The begin statement defines where processing begins when a key is pressed. Keyman first determines whether the active application can accept Unicode input, and then selects the Unicode or ANSI begin statement accordingly.

The character encoding of a .kmn file is determined by the Byte Order Mark (BOM) prolog on the file. This is inserted automatically by Keyman Developer, but if you use an alternate editor, you may need to turn on the BOM for your .kmn files, in particular for UTF-8. We recommend the UTF-8 file format for .kmn files, but UTF-16 and CP-1252 ("ANSI") are also supported.

The character encoding of a .kmn file is not related to the compiled keyboard character encodings. Internally, Keyman Desktop uses UTF-16 on Windows, but KeymanWeb and other platforms may use UTF-8.

The remainder of this document discusses only the usage of character codes within strings in Keyman keyboards, and not the file formats themselves.

Keyman supports the full Unicode character set. Keyboards can use characters between U+0020 and U+10FFFF. Characters below U+0020 should not be used, as they are control characters.

When referencing characters by code point (as opposed to in a quoted string), surrogate character codes (U+D800U+DFFF) should not be used, and the compiler will warn accordingly. Instead the appropriate Unicode codepoint should be used.
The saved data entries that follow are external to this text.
Calculated properties

crystal  symmetry  system  functional  remark  result
hydroxylated m-ZrO2(-111) with 4.5 bridging OH groups per nm²  -  reaction O-Zr(C5H5)(NMe2)2* + O3 → O-Zr(NMe2)2(C5H5O3)* (oxidant's insertion; following O-H* + ZrCp(NMe2)3 → O-Zr(C5H5)(NMe2)2* + HNMe2; the grafted Zr is bonded to two O of the surface), in-plane supercell area 1.33 nm²  RPBE//r²SCAN+rVV10  not checked against measurements  energy of reaction, from isolated reactants to product -0.37 eV
adsorbed WCl5 on amorphous HfO2 at an OH coverage of 6.7 groups per nm²  -  molecular adsorption, coverage 0.84 nm⁻²  rev-vdW-DF2//r²SCAN+rVV10  not checked against measurements; one small patch, and a learned potential made the glass; a bond of the surface opens  adsorption energy (negative if bound) -2.54 eV
amorphous WO3 with 4.1 OH/nm² (model of the native oxide on W)  -  reaction [C4H12NSi]H* + Hf(NMe2)4 → [C4H12NSi]Hf(NMe2)3* + HNMe2 (Hf(NMe2)4 = tetrakis(dimethylamido)hafnium) at a full inhibitor layer of bis(dimethylamino)dimethylsilane (bound by SiMe2(NMe2)2 + 2 H* → SiC4H13N* + C2H7N; 2.0 per nm²), less one molecule per cell,, in-plane cell area 1.46 nm²  rev-vdW-DF2//r²SCAN+rVV10  not checked against measurements; one patch of a glass that a learned potential made  transition-state energy referenced to the reactants at infinite separation 0.00 eV; energy barrier with respect to the adsorbed state 0.83 eV; adsorbed-product state energy with respect to the isolated reactants -0.71 eV; overall reaction energy, separated reactants to separated products -0.06 eV
PTa  I4_1md, tetragonal  suspended 1.24 nm diameter [110]-oriented nanowire, periodic Ta18P18 cell of 36 atoms, current parallel to the wire, at 300 K  r2SCAN  not checked against measurements; partly reconstructed from the ideal cut; the k-mesh may miscount a channel  ballistic quantum conductance at ΔE_F = -0.2 eV 5.04 G₀; ballistic quantum conductance at ΔE_F = -0.1 eV 4.53 G₀; ballistic quantum conductance at ΔE_F = +0.1 eV 3.85 G₀; ballistic quantum conductance at ΔE_F = +0.2 eV 3.60 G₀
C  Fd-3m, cubic  under (110)[1-10] shear, all other stress components relaxed  HSE06 on r²SCAN geometries  on a coarse k-mesh that may miss the band edges  E_g at the highest stress reached with r2SCAN 0.00 eV
copper at the (20-21)[1-210] symmetric tilt grain boundary in hcp ruthenium  -  Γ = 1/0.72 atoms/nm²  r2SCAN  not checked against measurements; the host has moments that may be an artifact  ΔE_seg,FS from substitutional bulk Ru, solute in as-cleaved position, negative if bound -1.13 eV
gaseous Ta(NMe2)3⁻  -  doublet, anion of: tris(dimethylamido)tantalum  PBE0-D3(BJ)//ωB97X-D3(BJ)  the ion is at best metastable  electronic spin-state splitting E_quartet − E_doublet 0.26 eV
the (338)[1-10] symmetric tilt grain boundary in C11b WSi2  -  -  PBEsol + Landauer transport  the same calculation in r2SCAN missed its lab check on pure metals' clean boundaries; a lower structure may exist; sensitive to the cell, as the crystal has few channels  area-specific resistance 18.8 fΩ m²; electron reflection coefficient R (mean) 75.4 %; ballistic Landauer conductance per unit area 0.04018 ×10¹⁵ S/m²
an O vacancy near the interface of La-doped HfO2/SiO2 on Si(001)  -  0.2 Å into the amorphous HfO2 from interface 2, the first interface of SiO2 with HfO2, total charge 0, reaction: the O vacancy + H2 → 2 H on its cations  RPBE  one path at one site in one model; the bonds that change differ from those named; not checked against measurements  forward activation energy 0.31 eV; reverse reaction barrier 0.54 eV; reaction energy, ΔE -0.23 eV
CHNH2(a) → CHNH(a) + H(a) on the Ir(111) facet  -  -  harmonic transition-state theory on r²SCAN+rVV10//rev-vdW-DF2  the same calculation in rev-vdW-DF2 missed its lab check on barriers  log10 of the rate constant of the forward reaction in s⁻¹ at 200 °C 2.4; log10 of the rate constant of the forward reaction in s⁻¹ at 300 °C 4.3; log10 of the rate constant of the forward reaction in s⁻¹ at 400 °C 5.7; log10 of the reverse rate coefficient in s⁻¹ per surface site at 300 °C, for unit coverages of the reacting species 3.1
the gas-phase dissociative ionization e⁻ + NiF(OH) → NiF + OH⁺ + 2 e⁻  -  -  PBE0-D3(BJ)//ωB97X-D3(BJ)  not checked against measurements  thermodynamic energy threshold E_thr at 0 K 17.10 eV
Cl_i defect in amorphous In-Ga-Zn oxide, cation ratio In:Ga:Zn = 2:2:1  -  for E_F at the CB minimum and ½Cl2 as the reservoir, at the position where Cl settles at charge -1 as chloride, with bond distances of 2.48 Å to Ga and of 2.61 and 2.95 Å to In  HSE06  a learned potential made the glass; not checked against measurements; one site in one model  defect formation energy E^f[X^q] for q = -1 -0.33 eV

Unicode characters can be specified in all of the methods referred to in the strings topic, but the U+xxxx method is recommended for clarity.

Normalisation

Keyman does not do any normalisation. The codes specified in a keyboard are the exact codes that are used. However, some applications internally normalise the text store as users type. This can lead to rules unexpectedly failing to match. One appropriate solution is to include both normal Unicode normalisation forms (NFC and NFD) in the context of rules. Make sure that your output always targets a single normalisation form, as in the following example, which uses NFD ('decomposed') output:

U+0061 U+0302 + "'" > U+0061 U+0302 U+0301  c ấ
U+00E2 + "'" > U+0061 U+0302 U+0301

The alternate example uses NFC ('composed') output:

U+0061 U+0302 + "'" > U+1EA5  c ấ
U+00E2 + "'" > U+1EA5

Version history

Unicode support was introduced in Keyman 5.0.